**ABOUT THIS EXERCISE**
Return exactly the lines of the records below, starting at the line that contains "Co4ZnSi3 (cobalt zinc" and ending at the line that contains "Gd3Al5O12 (gadolinium aluminum", with both of those lines kept.

**DATASET RECORDS**
First-principles data

compound, space group, case, functional, remark, result, experiment
C10H18Br2N4S2Sn, P-1, -, HISS, doubtful: the cell's symmetry or starting geometry may have kept it from a lower structure, computed electronic band gap 4.9 eV, -
stannite HgCu2SiTe4, -, +1% strain applied along the [100] axis, DFT (r2SCAN), -, computed minimum direct band gap 0.280 eV, -
Co4ZnSi3 (cobalt zinc silicide), No. 146, -0.8% equibiaxial strain in (0001), DFT (PBEsol), -, V/N 11 Å3/atom, -
RuF2Cl2, Cmmm, -, r2SCAN+rVV10, not the ground state, bulk modulus B_0 27 GPa, -
Gd3Al5O12 (gadolinium aluminum oxide), No. 230, constrained to the Gd3Ga5O12 lattice, DFT (r2SCAN), -, Poisson's ratio (Voigt–Reuss–Hill average) 0.216; polycrystalline P-wave velocity 6.880 km/s; transverse wave speed c_T in a polycrystalline solid 4.141 km/s; elastic Debye temperature θ_D 598.1 K, -
ScPd2Sb (scandium palladium antimonide), No. 225, -, PBEsol+SOC, -, electronic DOS in a window of about ±0.2 eV centered on the Fermi energy 0.350 states/eV per atom; mean magnitude of the group velocity on the Fermi surface 4.628 10⁵ m/s, -
TiCrIrZn intermetallic, No. 216, -, DFT (PBEsol), -, electronic DOS in a window of about ±0.2 eV centered on the Fermi energy 0.263 states/eV per atom; mean magnitude of the group velocity on the Fermi surface 2.259 10⁵ m/s; DOS spin polarization near E_F -68.83 %; G_H 92.58 GPa; Young's modulus (Voigt–Reuss–Hill average) 239.9 GPa; elastic constant C11 268.2 GPa, -
NaBiTi2O6, C2/c, -, HISS, -, computed electronic band gap 5.3 eV, "NaBiTi2O6 (alloy, R3c): band gap 3.26 eV (diffuse reflectance)"
V2O5 (vanadium oxide), No. 55, -, DFT (r2SCAN), -, V/N 14 Å3/atom, "V2O5 (Pmmn): volume 12.80 Å³/atom (292 K, diffraction)"
CrRu5 intermetallic, No. 189, -, DFT (r2SCAN), -, D_calc 11.67 g/cm3; average nearest-neighbour interatomic distance 2.614 Å; a 4.657 Å; lattice parameter c 4.224 Å; average distance from the Ru site to its 12 nearest neighbors 2.656 Å, -
Pb3Mg2Se4Te, No. 44, -, MACE-MPA-0 (machine-learned potential), -, V/N 36 Å3/atom, -
CoPt3Al12 intermetallic, No. 123, -1.5% equibiaxial strain in (001), DFT (PBEsol), doubtful, strain energy per atom 6.092 meV/atom, -
VAg6In intermetallic, No. 123, -, optB88-vdW, not the ground state, net magnetization 0.4 μB/atom, -
NpS (neptunium sulfide), No. 225, +2.4% equibiaxial strain in (001), HSE06+SOC, -, computed electronic band gap 0.0 eV, -
CdZnTiSe4 (cadmium zinc titanium selenide), No. 82, -, hybrid DFT (HSE06), -, computed minimum direct band gap 2.510 eV; direction-averaged hole mass m_h (harmonic mean) 1.804 m_e, -
CrRh3 intermetallic, No. 221, -, DFT (r2SCAN), -, electronic DOS in a window of about ±0.2 eV centered on the Fermi energy 0.990 states/eV per atom; mean magnitude of the group velocity on the Fermi surface 5.078 10⁵ m/s; DOS spin polarization near E_F 23.36 %; maximum local spin moment 2.880 Bohr magnetons, -
InGaMgO4 (indium gallium magnesium oxide), No. 160, -0.8% equibiaxial strain in (0001), DFT (LDA), -, electron effective mass m* 0.26 m_e, -
Ba2BiH (barium bismuth hydride), No. 129, -, DFT (r2SCAN), -, direction-averaged hole mass m_h (harmonic mean) 0.330 m_e; G_H 20.57 GPa; Young's modulus (Voigt–Reuss–Hill average) 50.19 GPa; elastic constant C11 56.52 GPa; elastic constant C12 17.98 GPa, -
GaTlF6 (gallium thallium fluoride), No. 148, -, DFT (r2SCAN), -, electron effective mass m* 0.57 m_e, -
O1-NiO2, P-3m1, -0.8% uniaxial strain along [1-100], DFT (LDA), doubtful: it relaxed to a cell whose proportions differ from the given one's by over 8%, computed minimum direct band gap 0.959 eV, -
NaBaCdSb, F-43m, -, DFT (PBEsol), without LO-TO splitting, highest Γ-point phonon frequency 126 cm^-1, -
Ba2CuInO3S, P4/nmm, -, DFT (PBEsol), -, optical transition energy (median) 5.875 eV, -
FeMn5 intermetallic, No. 123, -, SevenNet-l3i5 (machine-learned potential), without LO-TO splitting, highest Γ-point phonon frequency 263 cm^-1, -
ZnAu2SiSe4, No. 31, -1% strain applied along the [001] axis, MACE-MPA-0+D3(BJ) (machine-learned potential), -, strain energy per atom 0.369 meV/atom; σ_uniaxial (tensile > 0) -0.518 GPa, -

**EXERCISE RESULT**
Co4ZnSi3 (cobalt zinc silicide), No. 146, -0.8% equibiaxial strain in (0001), DFT (PBEsol), -, V/N 11 Å3/atom, -
RuF2Cl2, Cmmm, -, r2SCAN+rVV10, not the ground state, bulk modulus B_0 27 GPa, -
Gd3Al5O12 (gadolinium aluminum oxide), No. 230, constrained to the Gd3Ga5O12 lattice, DFT (r2SCAN), -, Poisson's ratio (Voigt–Reuss–Hill average) 0.216; polycrystalline P-wave velocity 6.880 km/s; transverse wave speed c_T in a polycrystalline solid 4.141 km/s; elastic Debye temperature θ_D 598.1 K, -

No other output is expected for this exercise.